Drivers of Continued Low Inflation
- Improved sowing conditions.
- Good monsoon progress.
- Favourable base effect from late 2024’s inflation surge.
- Core inflation (excluding food and fuel) at 4.1%, matching RBI’s target.
External Risks to Price Stability
- Possible risk if India shifts from Russian crude to costlier Gulf oil, though government says national interest comes first.
- The Trump–Putin meeting could ease recent tariff-related pressures.
RBI’s Inflation Forecast
- Inflation expected to start rising only from January 2026.
- Short-term outlook is positive, but complacency is discouraged.
Signs of Economic Growth Slowdown
- Index of Industrial Production at a 10-month low; capital and consumer goods output is weak.
- GST revenue growth slowed to single digits in June–July 2025.
- Gross direct tax collections contracted this financial year.
- Car sales to dealers hit an 18-month low in June.
- UPI transactions fell month-on-month three times in 2025, signalling weak demand.
Risks to GDP Outlook
- RBI still projects 6.5% GDP growth for FY2025–26, but this may be overly optimistic.
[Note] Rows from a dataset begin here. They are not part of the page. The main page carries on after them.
DFT results

Boltzmann equation in PET-MAD, on a structure that the potential relaxed and DFT didn't predicts that clinopyroxene magnesium metagermanate (#15) (temperature: 300) has a proportion of lattice thermal conductivity due to interband phonon tunnelling at 300 K (Boltzmann transport, machine-learned interatomic potential) of 4.00 %, a 4ph share of the total scattering rate of heat-carrying phonons at 300 K (phonon BTE with an ML potential) of 3.0 %, a phonon mean free path at which the normalized cumulative κ<sub>L</sub> reaches 0.5 (BTE with an MLFF, T = 300 K) of 61.5 nm, an a-axis lattice thermal conductivity at 300 K (BTE, machine-learned potential) of 10.13 W/(m·K), a κ<sub>L</sub> along b at 300 K (BTE, MLIP) of 9.24 W/(m·K) and a lattice thermal conductivity along the c axis at 300 K (BTE, MLIP) of 17.05 W/(m·K).
Boltzmann equation in PET-MAD, on a structure that the potential relaxed and DFT didn't predicts that CsZn4P3 (No. 123) (temperature: 300) has a proportion of lattice thermal conductivity due to interband phonon tunnelling at 300 K (Boltzmann transport, machine-learned interatomic potential) of 9.65 %, a 4ph share of the total scattering rate of heat-carrying phonons at 300 K (phonon BTE with an ML potential) of 8.9 %, a phonon mean free path at which the normalized cumulative κ<sub>L</sub> reaches 0.5 (BTE with an MLFF, T = 300 K) of 9.3 nm, an a-axis lattice thermal conductivity at 300 K (BTE, machine-learned potential) of 2.01 W/(m·K), a κ<sub>L</sub> along b at 300 K (BTE, MLIP) of 2.01 W/(m·K) and a lattice thermal conductivity along the c axis at 300 K (BTE, MLIP) of 0.80 W/(m·K).
Boltzmann equation in PET-MAD, on a structure that the potential relaxed and DFT didn't gives CaGa<sub>2</sub>P<sub>2</sub> (#194) (temperature: 300) a proportion of lattice thermal conductivity due to interband phonon tunnelling at 300 K (Boltzmann transport, machine-learned interatomic potential) of 2.13 %, a 4ph share of the total scattering rate of heat-carrying phonons at 300 K (phonon BTE with an ML potential) of 5.0 %, a phonon mean free path at which the normalized cumulative κ<sub>L</sub> reaches 0.5 (BTE with an MLFF, T = 300 K) of 34.7 nm, an a-axis lattice thermal conductivity at 300 K (BTE, machine-learned potential) of 9.11 W/(m·K), a κ<sub>L</sub> along b at 300 K (BTE, MLIP) of 9.11 W/(m·K) and a lattice thermal conductivity along the c axis at 300 K (BTE, MLIP) of 7.44 W/(m·K).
Calculated properties

tetragonal Ba2IrRhAs2F2 [P-4m2, no. 115] was studied in r²SCAN, where its density of states within about 0.2 eV of the Fermi energy equals 0.488 states/eV per atom. Within SevenNet-0 (machine-learned potential), rhombohedral In6AlSb7 [R3m, no. 160] is found to have a Voigt–Reuss–Hill shear modulus of 13.05 GPa, a VRH Young's modulus of 35.24 GPa, an elastic stiffness c11 of 58.18 GPa, an elastic stiffness c12 of 30.93 GPa, an elastic stiffness c13 of 28.91 GPa and an elastic stiffness c33 of 60.32 GPa. orthorhombic AlGa2NAs2 [Imm2, no. 44] was studied in MACE-MPA-0 (machine-learned potential) (remark: doubtful: it relaxed to a cell whose proportions differ from the given one's by over 8%), where its mean atomic volume equals 18.5 Å³/atom. orthorhombic Pb3SnSe3Te [Amm2, no. 38] (under biaxial strain of -3% in the (001) plane) was studied in PBEsol, where its mean atomic volume equals 28.0 Å³/atom.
surface-bound AlClF on aluminum-terminated Al3Ti(110); rev-vdW-DF2; shortest bond from adsorbate Al to surface Ti 2.62 Å; shortest bond from adsorbate Al to surface Al 2.78 Å; shortest bond from adsorbate F to surface Al 1.92 Å; Al-Cl bond length within the adsorbate 2.14 Å; Al-F bond length within the adsorbate 1.84 Å
AlH3(N(CH3)3) adsorbed on Al-terminated γ-TiAl(110); rev-vdW-DF2; shortest bond from adsorbate Al to surface Ti 2.66 Å; shortest bond from adsorbate Al to surface Al 2.75 Å; shortest bond from adsorbate H to surface Ti 1.86 Å; shortest bond from adsorbate H to surface Al 1.82 Å; Al-N bond length within the adsorbate 2.08 Å; C-N bond length within the adsorbate 1.49 Å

Computed values

We ran r2SCAN on cubic Zr₃ZnC (Pm-3m, cubic) and found that its mean density of states in a window of roughly ±0.2 eV centred on EF is 0.465 states/eV per atom, its free-carrier plasma energy averaged over all directions is 3.870 eV and its orientation-averaged ρλ product is 15.83 10⁻¹⁶ Ω m².

When tetragonal HfRu₂Cd (P4/mmm, tetragonal) is calculated with mBEEF, the mean density of states in a window of roughly ±0.2 eV centred on EF is 0.692 states/eV per atom, the ⟨vF⟩ is 4.025 10⁵ m/s, the DOS spin polarization near EF is -23.57 % and the largest local magnetic moment (spin contribution) is 0.418 μB.

We ran HSE03 on trigonal Pd₂Zn₃ (P-3m1, trigonal) and found that its mean density of states in a window of roughly ±0.2 eV centred on EF is 0.301 states/eV per atom.

We ran MS2 on tetragonal TlGe₂Sb (I-42d, tetragonal) and found that its mean density of states in a window of roughly ±0.2 eV centred on EF is 0.103 states/eV per atom.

Formula & Symmetry & System & Method & Remark & Result & measured \\
\hline
Ba3Ca3Bi2SbH3 & R32 & at a pressure of 8 GPa & DFT-LDA & - & calculated minimum direct energy gap 0.267 eV & - \\
Sr6SeSTe4 & C2/m & - & GLLB-SC & - & calculated minimum direct energy gap 3.649 eV & - \\
BAl6P6As & R3m & - & B3LYP & - & calculated minimum direct energy gap 1.879 eV & - \\
pyrite-type cadmium peroxide & - & (110) plane strained biaxially by -3.6%, remaining dimensions unchanged & r²SCANh+SOC & - & calculated minimum direct energy gap 3.128 eV; elastic strain energy 31.68 meV/atom; mean in-plane stress σ_∥ (positive = tensile) -12.31 GPa & - \\
SrPbZn2O2S2 & P3m1 & - & HSE & - & calculated minimum direct energy gap 3.420 eV & - \\
Na2YBiTe3Se & Pm & +2% biaxial strain in the (010) plane, other dimensions held & HISS & - & calculated minimum direct energy gap 2.450 eV & - \\
La4Ti3O12 & R-3 & +2.4% biaxial strain in the (11-20) plane, other dimensions held & HSE & - & calculated minimum direct energy gap 4.560 eV & unstrained La4Ti3O12 (R-3): band gap 3.95 eV (powder, diffuse reflectance onset) \\
SrPdCl6 & R-3 & - & evGW0@PBEsol & - & calculated minimum direct energy gap 3.501 eV & - \\
Ga3BP3As & Amm2 & - & MGGAC & - & calculated minimum direct energy gap 1.728 eV & - \\
CsZnSb & P6_3/mmc & - & HSE & - & calculated minimum direct energy gap 1.163 eV; orientationally averaged effective hole mass (harmonic average) 0.139 m_0 & - \\
CdSb-type zinc monoarsenide & - & at a pressure of 8 GPa & HSE & doubtful & calculated minimum direct energy gap 1.725 eV & - \\
Rb2PdS2 & Immm & at the lattice parameters of K2PdS2 & HSE & - & calculated minimum direct energy gap 2.882 eV & - \\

First-principles data

Calculations on the L12 Pt$_3$Sn(311) surface (7.2 Å slab) with DFT (r2SCAN) yield a DOS within ~0.2 eV of E$_F$ of 0.657 states/eV per atom.
With AM05, we obtain for Mn$_{12}$Co$_{12}$WGe$_{11}$ (P$\bar{6}$2m) a DOS within ~0.4 eV of E$_F$ of 0.856 states/eV per atom, an electron spin polarization in an energy window around E$_F$ of -14.42 % and a largest local magnetic moment (spin contribution) of 2.531 μB.
Calculations on selenium replacing tellurium ($\mathrm{Se_{Te}}$) (4-fold site) in Ti$_4$SnTe$_8$ (R$\bar{3}$m) (substituted fraction x = 1/16) with rVV10 (remark: doubtful: it includes the strain energy of another functional's geometry) yield a ΔE$_{sub}$ of -0.74 eV.
Calculations on the BiF$_2$Cl(001) surface (Cmcm) (10.8 Å slab) with DFT-PBEsol yield a conduction band minimum below the vacuum level of 4.52 eV.
Calculations on HgGa$_2$Po$_4$ (I$\bar{4}$2m) with PET-MAD-S 1.6 (machine-learned potential) yield a cell volume per atom of 34.3 Å^3/atom.
With mBEEF, we obtain for a neutral bismuth-site vacancy ($\mathrm{V_{Bi}}$) in a sheet of BiSeBr (36-atom supercell, referenced to the pure elements) (remark: doubtful: it includes the strain energy of another functional's geometry) a defect formation enthalpy ΔH$_f$ of 3.99 eV.
Calculations on Y4InSe3 (I4/mmm) with BEEF-vdW yield a DOS within ~0.4 eV of E$_F$ of 0.315 states/eV per atom.
Calculations on Ni$_6$AuAg$_3$InSn (P3m1) with rev-vdW-DF2 (remark: doubtful: it includes the strain energy of another functional's geometry) yield a formation energy per atom of 0.06 eV/atom.
Calculations on Ta$_2$Mo$_4$RuIr (Pmmm) with optB88-vdW yield a DOS within ~0.4 eV of E$_F$ of 1.043 states/eV per atom.
With DFT-PBEsol, we obtain for Sc$_2$SnN (R$\bar{3}$m) a formation energy per atom of -1.41 eV/atom.
Calculations on Cr$_2$Si$_2$O$_7$ (C2/m) with DFT-PBEsol (remark: not the ground state) yield a largest local magnetic moment (spin contribution) of 2.551 μB.
Calculations on arsenic replacing copper ($\mathrm{As_{Cu}}$) in chalcopyrite CuBS$_2$ (25% As doping) with DFT-PBEsol yield a lattice constant c of 8.675 Å, an average distance from the impurity site to the 4 nearest atoms of 2.435 Å and a ΔV$_{atom}$/V$_{atom}$ of 4.761 %.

When Bi₂GeZr₆ (space group P-62m, no. 189) (P-62m order with 42% unlike pairs) is calculated with DFT-PBEsol, the formation energy is -0.46 eV/atom.
We ran optPBE-vdW on the magnesium cobalt copper oxide Mg₂CoCuO₆ (space group R3, no. 146) (remark: doubtful: it includes the strain energy of another functional's geometry) and found that its formation energy is -1.60 eV/atom.
We ran DFT-PBEsol on the Y-Pd-Cd compound Y₃PdCd₂ (space group P4/mmm, no. 123) and found that its formation energy is -0.54 eV/atom.
We ran PET-MAD-S 1.6 (machine-learned potential) on AsSY₃ (space group P2₁/m, no. 11) and found that its formation energy is -1.59 eV/atom.
We ran rVV10 on STaTe₃Zr (space group P3m1, no. 156) and found that its formation energy is -0.69 eV/atom.
When TaZn (space group P4/nmm) is calculated with PET-OMat-S (machine-learned potential), the formation energy is 0.17 eV/atom.
We ran DFT-r2SCAN on the Sr-Pt-Cu compound SrPtCu₄ (space group P-6m2, no. 187) and found that its formation energy is -0.26 eV/atom.
When La4CoBi2 (space group Cmmm) is calculated with DFT (LDA) (remark: doubtful: it includes the strain energy of another functional's geometry), the formation energy is -0.65 eV/atom.
When Hf6Bi2P (space group P-62m) is calculated with DFT (LDA) (remark: doubtful: it includes the strain energy of another functional's geometry), the formation energy is -0.51 eV/atom.
We ran DFT (LDA) on Ga2Ti2O7 (space group C2/m) (remark: doubtful: it includes the strain energy of another functional's geometry) and found that its formation energy is -2.76 eV/atom.
When PbZnSe2 (space group C2/m) is calculated with PET-MAD-S 1.6 (machine-learned potential), the formation energy is -0.54 eV/atom.
We ran DFT-PBEsol on the Cd-Pd-Ga-Sn compound Cd₃PdGa₃Sn₂ (space group P-62m, no. 189) and found that its formation energy is -0.09 eV/atom.
We ran DFT-HSE06 on the Mn-Fe-Pt-Ni compound MnFePt₆Ni (space group Fmm2, no. 42) (remark: doubtful: it includes the strain energy of another functional's geometry) and found that its formation energy is -0.46 eV/atom.
We ran DFT-HSE06 on the Sr-Mg-Hg compound SrMg₂Hg₂ (space group I4/mmm, no. 139) and found that its formation energy is -0.39 eV/atom.
We ran SG4 on V2Ta3Nb2C7 (space group R3m) (remark: doubtful: it includes the strain energy of another functional's geometry) and found that its formation energy is -0.59 eV/atom.
We ran DFT-HSE06 on the Ta-Nb-Pt compound TaNbPt (space group Fmmm, no. 69) and found that its formation energy is -0.53 eV/atom.
We ran DFT-r2SCAN on the barium palladium sulfide BaPdS₃ (space group P6₃/mmc, no. 194) and found that its formation energy is -1.12 eV/atom.
We ran RPA@r²SCAN on the niobium cobalt iridium silicide Nb₂CoIrSi₂ (space group P-4m2, no. 115) and found that its formation energy is -0.60 eV/atom.
We ran r²SCAN+D3(BJ) on Br₂NbSe (space group C2, no. 5) and found that its formation energy is -1.03 eV/atom.
We ran WC on GePb₅Sn₆ (space group P3m1, no. 156) (remark: doubtful: it includes the strain energy of another functional's geometry) and found that its formation energy is 0.20 eV/atom.
We ran DFT-PBEsol on GeHgLi₂S₂Se₂ (space group Fmm2, no. 42) and found that its formation energy is -0.70 eV/atom.
We ran MACE-MPA-0 (machine-learned potential) on Ta3NbW2Cu2 (space group Pmm2) and found that its formation energy is 0.03 eV/atom.
When S₇SnTeW₃ (space group P3m1, no. 156) is calculated with SCAN+rVV10, the formation energy is -0.52 eV/atom.
When the silver silicide Ag₇Si₂ (space group P-3m1, no. 164) is calculated with DFT-HSE06 (remark: doubtful: it includes the strain energy of another functional's geometry), the formation energy is 0.20 eV/atom.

- Even if the U.S. removes new 25% tariffs, the existing 25% duties could still cut GDP by 0.2 percentage points.
- Growth remains too fragile to ignore such potential losses.
Structural and Demand-Side Challenges
- Persistent structural issues in the economy.
- Subdued demand despite low inflation.
- Temporary price relief won’t translate into long-term growth without deeper reforms.
Conclusion
India’s low inflation offers breathing space for monetary policy and household budgets, but it cannot mask economic fragility. Weak demand, sluggish industrial output, and structural bottlenecks pose risks to sustained growth. Without addressing these challenges, the current price stability may prove temporary, and the nation’s growth momentum could falter despite favourable short-term economic conditions.